Last Night: Sir Paul McCartney at Minute Maid Park
McCartney paid tribute to Hendrix with a quick nod to "Foxy Lady" early on, and he reworked Harrison's Sinatra-fave "Something" with a ukelele open and a metallic close. In tribute to Lennon he pulled out "Here Today" off 1982's Tug of War for a spin.
It was the quietest, most somber part of the evening.
God help if I didn't enjoy "Ob la di ob la da" and "Back In The USSR" more than I ever had in my whole life, and I have even gone on record previously saying how much I hated those songs. Damn you, McCartney.
The best part of the night for me was the bombastic version of "Live and Let Die" complete with Slayer-style pyro and fireworks, which led directly into the decidedly less aggressive "Hey Jude". I could only laugh out loud at the mood shift, and also you know, fire is cool.

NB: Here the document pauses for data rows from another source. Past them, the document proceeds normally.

symmetric Σ17 (530)[001] tilt boundary in bcc Mo with B atoms at the interface, interstitial solute, N/A = 3.46 nm⁻²; PBEsol + Landauer transport (remark: the same calculation in r2SCAN missed its lab check on pure metals' clean boundaries; the solute changed the boundary's structure; may not be converged); solute-induced increase in specific grain boundary resistance: -0.012 fΩ m²; RA product: 0.799 fΩ m²; ⟨R⟩, average electron reflection probability: 49.7 %; G/A (Landauer): 0.6223 ×10¹⁵ S/m²
hcp Ru (10-13)[1-210] symmetrical tilt grain boundary containing W, substitutional at Ru site, 2.25 solute atoms/nm²; LAK + Landauer transport (remark: the same calculation in r2SCAN missed its lab check on pure metals' clean boundaries; may not be converged); solute-induced increase in specific grain boundary resistance: 0.066 fΩ m²; RA product: 0.385 fΩ m²; ⟨R⟩, average electron reflection probability: 40.4 %; G/A (Landauer): 1.051 ×10¹⁵ S/m²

First-principles data

At the r2SCAN+rVV10 level, hydroxylated monoclinic HfO2(001), with 7.6 bridging OH per nm², after adsorbing 1.9 HCl per nm² (1.05 nm² cell) (remark: from a provisional projection) shows a mean H-O ICOHP (added H bonded to 1 O) of -9.09 eV and a mean H-O bond order ICOBI (added H bonded to 1 O) of 0.76.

{"formula": "Y2VO4(AsO4)", "sg": "I-4m2", "case": "holes", "xc": "HSE06 + SOC", "Seebeck coefficient α for a doping density of 1e+18/cm³ at 600 K [uV/K]": 816, "Seebeck coefficient α for a doping density of 1e+19/cm³ at 600 K [uV/K]": 618, "Seebeck coefficient α for a doping density of 1e+20/cm³ at 600 K [uV/K]": 421, "Seebeck coefficient α for a doping density of 1e+21/cm³ at 600 K [uV/K]": 235}
{"formula": "silver mercury tin selenide Ag₄Hg₃Sn₂Se₉", "sg": "P1, no. 1", "case": "holes in the valence band", "xc": "r2SCAN + SOC", "remark": "The undoped crystal's own electrons and holes change the coefficient by 10 μV/K or more up to 10¹⁸ per cm³ at 600 K and up to 10¹⁹ at 900 K, and the second set's often at heavier doping and lower temperature too. Those values, of which some even have their sign reversed, hang on the gap, and on giving electrons and holes the same relaxation time. r2SCAN usually makes a gap too narrow. HSE06 gives these bands a gap of 0.95 eV", "Seebeck coefficient α for a doping density of 1e+18/cm³ at 600 K [uV/K]": 348, "Seebeck coefficient α for a doping density of 1e+19/cm³ at 600 K [uV/K]": 450, "Seebeck coefficient α for a doping density of 1e+20/cm³ at 600 K [uV/K]": 266, "Seebeck coefficient α for a doping density of 1e+21/cm³ at 600 K [uV/K]": 118}
{"formula": "tristrontium dibismuthide (Sr₃Bi₂)", "sg": "R-3, no. 148", "case": "electron carriers", "xc": "r2SCAN + SOC", "remark": "The undoped crystal's own electrons and holes change the coefficient by 10 μV/K or more up to 10¹⁸ per cm³ at 300 K, up to 10¹⁹ at 600 K and up to 10²⁰ at 900 K, and the second set's often at heavier doping and lower temperature too. Those values, of which some even have their sign reversed, hang on the gap, and on giving electrons and holes the same relaxation time. r2SCAN usually makes a gap too narrow. HSE06 gives these bands a gap of 0.25 eV", "Seebeck coefficient α for a doping density of 1e+18/cm³ at 600 K [uV/K]": 53, "Seebeck coefficient α for a doping density of 1e+19/cm³ at 600 K [uV/K]": -143, "Seebeck coefficient α for a doping density of 1e+20/cm³ at 600 K [uV/K]": -132, "Seebeck coefficient α for a doping density of 1e+21/cm³ at 600 K [uV/K]": -57}
{"formula": "rosiaite (lead metaantimonate)", "case": "holes in the valence band", "xc": "r2SCAN + SOC", "Seebeck coefficient α for a doping density of 1e+18/cm³ at 600 K [uV/K]": 610, "Seebeck coefficient α for a doping density of 1e+19/cm³ at 600 K [uV/K]": 412, "Seebeck coefficient α for a doping density of 1e+20/cm³ at 600 K [uV/K]": 224, "Seebeck coefficient α for a doping density of 1e+21/cm³ at 600 K [uV/K]": 96}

At his advanced age, McCartney hasn't lost a bit of his performing acumen. Seventy is the new 50, or so I hope for my sake. Sure, things aren't as loud as they used to be, but he's still active onstage. And he can still belt it out when he needs to, and you still learn a lot about rock bass by watching him play the simplest early Beatles cuts.
Some legacy acts touring these days, even a decade younger than McCartney, could never keep up. Hint: The lead singer used to be an American Idol judge.
The night was stretched out by two "encores," the second out-Whataburgering the first one. I mean how can you beat "Yesterday" into "Helter Skelter" and then closing with "Golden Slumbers/Carry That Weight/The End"?
Certainly not with "Lady Madonna."
This was a show for my personal bucket list, my rock-writer bucket list, and for my own mental housing chamber. And you know, I now have something brutal that I can hold over my children's and grandchildren's heads in a few decades.
Hearing "All My Loving" live pretty much sealed the year for me, to be honest. Now bring on the secessions, the solar flares, the economic collapses, and the zombies.